I have listed the organisations that are going to work very actively on promoting voter registration among the people they work with. They have direct experience of working with unregistered groups and insight into what works. The £2.5 million campaign is funded from the £10 million announced in January to increase voter registration rates. From this we will also be funding student bodies, including the National Union of Students. As I said earlier, if the Government intended to stop students registering, as some of the more overheated Opposition Members have suggested, we would hardly be funding the NUS.
Will the Minister congratulate Sean Goulding, John Treacy, Nathan Coe and Mitchell Murdoch—from Carshalton Boys Sports college, in his constituency—who, unfunded, are running their campaign for first-time voters, which can be found on Twitter at #ftvote?
I am of course very happy to support that initiative, as I am indeed doing.
As a number of Members have highlighted, national voter registration day, organised by Bite the Ballot, which I have worked with, takes place tomorrow. Events will be held up and down the country and I urge everyone here in the Chamber to do what they can to support this and similar initiatives. Of course, we all have at our fingertips the ability—through the many tweets Members send out, through Facebook postings, through the e-mails we send out—to encourage young people to register to vote, and we should all be participating in that.

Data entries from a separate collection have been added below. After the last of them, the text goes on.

Calculated properties

At the r2SCAN+rVV10 level, TlGaSn2Te6 (P1) shows a heat of formation of -0.25 eV per atom.
According to DFT-r2SCAN, H$_{6}$K$_{2}$Na$_{2}$Pt (R-3m) has a heat of formation of -0.34 eV per atom.
At the DFT-r2SCAN level, KNbTe2 (P63/mmc) shows a heat of formation of -0.79 eV per atom.
At the DFT-r2SCAN level, MgSiF$_{6}$ (magnesium fluorosilicate) (Fm-3m) shows a heat of formation of -3.60 eV per atom.
According to r2SCAN+rVV10, stannite-type CdCu$_{2}$SiTe$_{4}$ has a heat of formation of -0.20 eV per atom.
At the vdW-DF-cx level, ClOTm (R-3m) shows a heat of formation of -3.33 eV per atom. In the lab, it shows a formation enthalpy of -990 kJ/mol (powder, average of published experimental values).
At the DFT-PBEsol level, Ba5Zn3Al2Bi (P-6m2) shows a heat of formation of -0.40 eV per atom.
At the DFT-r2SCAN level, BaHO$_{3}$Sc (Pmc2$_{1}$) shows a heat of formation of -2.84 eV per atom.
According to DFT-PBEsol, Ca$_{2}$Pd (Pnma) has a heat of formation of -0.50 eV per atom.
According to DFT-r2SCAN, Rb2UZrO6 (P4/mmm) has a heat of formation of -3.04 eV per atom.
According to r2SCAN+D4, Mo$_{2}$Se$_{6}$W (P3m1) has a heat of formation of -0.71 eV per atom.
At the DFT-r2SCAN level, AlCNSi (P3m1) shows a heat of formation of -0.93 eV per atom.
At the r2SCAN+rVV10 level, GePtSe (P2$_{1}$3) shows a heat of formation of -0.60 eV per atom.
At the DFT-r2SCAN level, 2H-LiS$_{2}$Ta (P6$_{3}$/mmc) shows a heat of formation of -1.45 eV per atom.
At the r2SCAN+rVV10 level, LaTe$_{3}$Tl$_{2}$ (P-3m1) shows a heat of formation of -0.90 eV per atom.
According to DFT-r2SCAN, GeLi$_{4}$Si (R3m) has a heat of formation of -0.29 eV per atom.
According to r2SCAN+rVV10, AuKTe (Cmcm) has a heat of formation of -0.69 eV per atom.
At the DFT-r2SCAN level, B$_{4}$CuNb$_{3}$ (Pmmm) shows a heat of formation of -0.66 eV per atom.
According to DFT-r2SCAN, BaFe$_{2}$Se$_{4}$ (I4/m) has a heat of formation of -1.02 eV per atom.
At the r2SCAN+rVV10 level, D4-ordered silver antimony telluride shows a heat of formation of -0.10 eV per atom. As measured, AgSbTe2 (Fm-3m) has a formation enthalpy of -44.5 kJ/mol (298 K, EMF).
According to DFT-r2SCAN, SrPt2Si2 (I4/mmm) has a heat of formation of -0.91 eV per atom.
According to r2SCAN+rVV10, Li6Zn5Si2 (R3m) has a heat of formation of -0.25 eV per atom.
At the DFT-r2SCAN level, AgGaSe$_{4}$Si (P222$_{1}$) shows a heat of formation of -0.53 eV per atom.
At the DFT-r2SCAN level, Pd$_{2}$TlZr (Fm-3m) shows a heat of formation of -0.52 eV per atom.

Tomorrow, the Electoral Commission’s overseas voter registration day marks the launch of its activities over the coming months to encourage British citizens overseas to register and to vote. The Ministry of Defence will also be launching its annual information campaign for the armed forces tomorrow—the start of a range of activity to encourage service personnel and their families to ensure they are registered to vote ahead of the general election.